I have access to a filmrecorder, 35mm cameras and a Telecine.
Thanks in advance
I got told in a shake class that a few of the guys
create a solid grey element and make some grain and match it to the footage required then save 4 frames of this to disk import it and loop it,
But if you want to i'd print out whats called a 10 step wedge.
attached below
stick it to a wall (neutral grey) and film it with your 35mm camera.
remembering the film stock , process your neg and put it through the film recorder and save it as your favorite uncompressed format for reference.

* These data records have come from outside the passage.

Simulation summary

At the derived from the filling of voids (a learned potential's choice of filling) level, perovskite O<sub>3</sub>VY (space group No. 62) shows a capacity on filling it with Li of 138 mAh/g.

{"compound": "BrLaO2Sn", "space_group": "Fmm2", "method": "MACE-MPA-0 (machine-learned potential)", "formation enthalpy [eV/atom]": -2.45}
{"compound": "La2In", "space_group": "Pnma", "system": "(010) surface, 5.5 Å film", "method": "DFT-r2SCAN", "average nearest-neighbour interatomic distance [Å]": 3.360, "geometric slab thickness excluding atomic radii [Å]": 3.404, "shortest interatomic contact [Å]": 3.328}
{"compound": "MgSn2", "space_group": "R32", "system": "neutral V_{Sn} (next to 4 Mg and 8 Sn), 24 atoms/cell", "method": "DFT-HSE06", "average DOS within approximately ±0.4 eV of the Fermi level [states/eV per atom]": 0.434}
{"compound": "BaIn5Rh2 (010)", "space_group": "Immm", "system": "d_slab = 19.5 Å", "method": "DFT-HSE06", "work function Φ [eV]": 3.55}
{"compound": "GeSSeSn", "space_group": "Pc", "method": "r2SCAN+rVV10", "average distance from S to its 3 nearest neighbors [Å]": 2.542, "average distance from Se to its 3 nearest neighbors [Å]": 2.660}
{"compound": "CoGe4Pt", "space_group": "R-3m", "method": "DFT-HSE06", "remark": "doubtful: it includes the strain energy of another functional's geometry", "formation enthalpy [eV/atom]": -0.17}
{"compound": "SrZn2P2", "space_group": "P-3m1", "system": "(11-20) surface, 6.1 Å film", "method": "DFT-r2SCAN", "electron affinity (EA) [eV]": 2.89}
{"compound": "CsRbSbTl (100)", "space_group": "Imm2", "system": "d_slab = 4.6 Å", "method": "DFT-PBEsol", "specific surface energy [J m-2]": 0.25}
{"compound": "monoclinic GdNbO4", "system": "Hf_{Nb}, 1 of 4 replaced", "method": "DFT-PBEsol", "a-axis lattice constant [Å]": 7.072, "unit-cell parameter b [Å]": 10.98, "lattice constant c [Å]": 5.108, "⟨dNN⟩ (dopant site, 4-fold coordination) [Å]": 2.006, "volumetric strain based on volume per atom [%]": 0.377}
{"compound": "AlPtTiW5", "space_group": "Pmm2", "method": "r2SCAN-L", "formation enthalpy [eV/atom]": -0.10}
{"compound": "Mo2Se2Te4Ti", "space_group": "P3m1", "system": "Br_{Te} (site 2 of 4), 1 of 16 replaced", "method": "r2SCAN+rVV10", "a-axis lattice constant [Å]": 3.514, "lattice constant c [Å]": 20.96, "⟨dNN⟩ (dopant site, 3-fold coordination) [Å]": 2.619, "volumetric strain based on volume per atom [%]": -1.387}
{"compound": "Nb2O3S5TiV", "space_group": "Cm", "method": "DFT-HSE06", "average DOS within approximately ±0.4 eV of the Fermi level [states/eV per atom]": 0.117, "DOS spin polarization near EF [%]": 6.14, "largest single-site spin moment (m_max) [μB]": 1.580}
{"compound": "CrRu4V3", "space_group": "Im-3m", "method": "SevenNet-l3i5 (machine-learned potential)", "modulus of rigidity (Hill average) [GPa]": 51.33, "Young's modulus (Voigt–Reuss–Hill average) [GPa]": 144.0, "highest phonon frequency at q = 0 for the cell used in the calculation [cm⁻¹]": 225.4, "ν_VRH": 0.402, "longitudinal sound speed in the polycrystalline material [km s⁻¹]": 5.812, "speed of sound (shear waves, polycrystal) [km s⁻¹]": 2.349}
{"compound": "CaPd2Sc2 (100)", "space_group": "P4/mbm", "system": "d_slab = 3.9 Å", "method": "DFT-HSE06", "average DOS within approximately ±0.2 eV of the Fermi level [states/eV per atom]": 0.723}
{"compound": "SnGe2Si5", "space_group": "P-42m", "method": "DFT-HSE06", "calculated energy band gap [eV]": 0.72}
{"compound": "C3Cr2N5Ti6", "space_group": "P1", "system": "neutral V_{C} (site 1 of 3), 32 atoms/cell", "method": "DFT (LDA)", "average DOS within approximately ±0.4 eV of the Fermi level [states/eV per atom]": 0.438, "DOS spin polarization near EF [%]": 4.25, "net spin magnetization integrated over the cell [μB]": 7.016, "largest single-site spin moment (m_max) [μB]": 2.040}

CdAsP [I212121] was studied in DFT (LDA), where its ΔE_mix vs. I4122 CdAs2 and I4122 CdP2 equals 23.07 meV atom⁻¹.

AM05 gives hexagonal close-packed Mg a volume of 23 Å³ per atom. In the lab, Mg (P63/mmc) shows a volume of 23.24 Å³/atom (diffraction).
vdW-DF3-opt2 predicts that CaC2-type BaC2 has a volume of 22 Å³ per atom.
DFT-r2SCAN predicts that B2 CoZr (Pm-3m) has a volume of 17 Å³ per atom. Experimentally, it has a volume of 16.29 Å³/atom (diffraction).
vdW-DF2 predicts that argyrodite Ag8GeS6 (remark: it relaxed far from the starting structure) has a volume of 23 Å³ per atom. In experiments on Ag8GeS6 (Pna21), the volume is 19.99 Å³/atom (diffraction).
DFT results

- SiCl$_3$CH$_2$CHCH$_2$* → SiCl$_2$CH$_2$CHCH$_2$* + Cl* on Co/Si-terminated CoSi(100): harmonic transition-state theory on r2SCAN+rVV10//rev-vdW-DF2 (remark: the same calculation in rev-vdW-DF2 missed its lab check on barriers; an adsorbed state has a lower form, perhaps behind a barrier; DFT didn't follow the whole path; the slab's lower magnetic state isn't used) log10 k$_f$(200 °C) in s⁻¹ 9.2, log10 k$_f$(300 °C) in s⁻¹ 9.7, log10 k$_f$(400 °C) in s⁻¹ 10.1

It would be nice to have all kinds of film stock available but that would be very expensive.
my 2c
Hi Dreggsy,
I was thinking about doing a filmout of 10 frame sequences of solid 50% gray. I'm just not too sure about the color that I should use, if it should be pure black or a neutral gray. If I'm not mistaken the blend mode used to comp practical grain sequences is ADD due that I think pure black would do the work fine. With a 50% gray sequence I'm afraid that some color shifts may happen when things are comped toghether.
We have a laboratory where I work so I probably will have access for most of the film stocks avaliable, various Kodak types and Agfa stocks mostly.
The only problem is that for now I don't have access to film scanner so the sequences that I'm planing to do will be linear HD 1080p 4:4:4 scaned with a Spirit 2K with a Rave HD system from our facility.
Do you think I should filmout and then telecine your 10 step wedge with 10 frames (or less) of each one of the wedge's stages?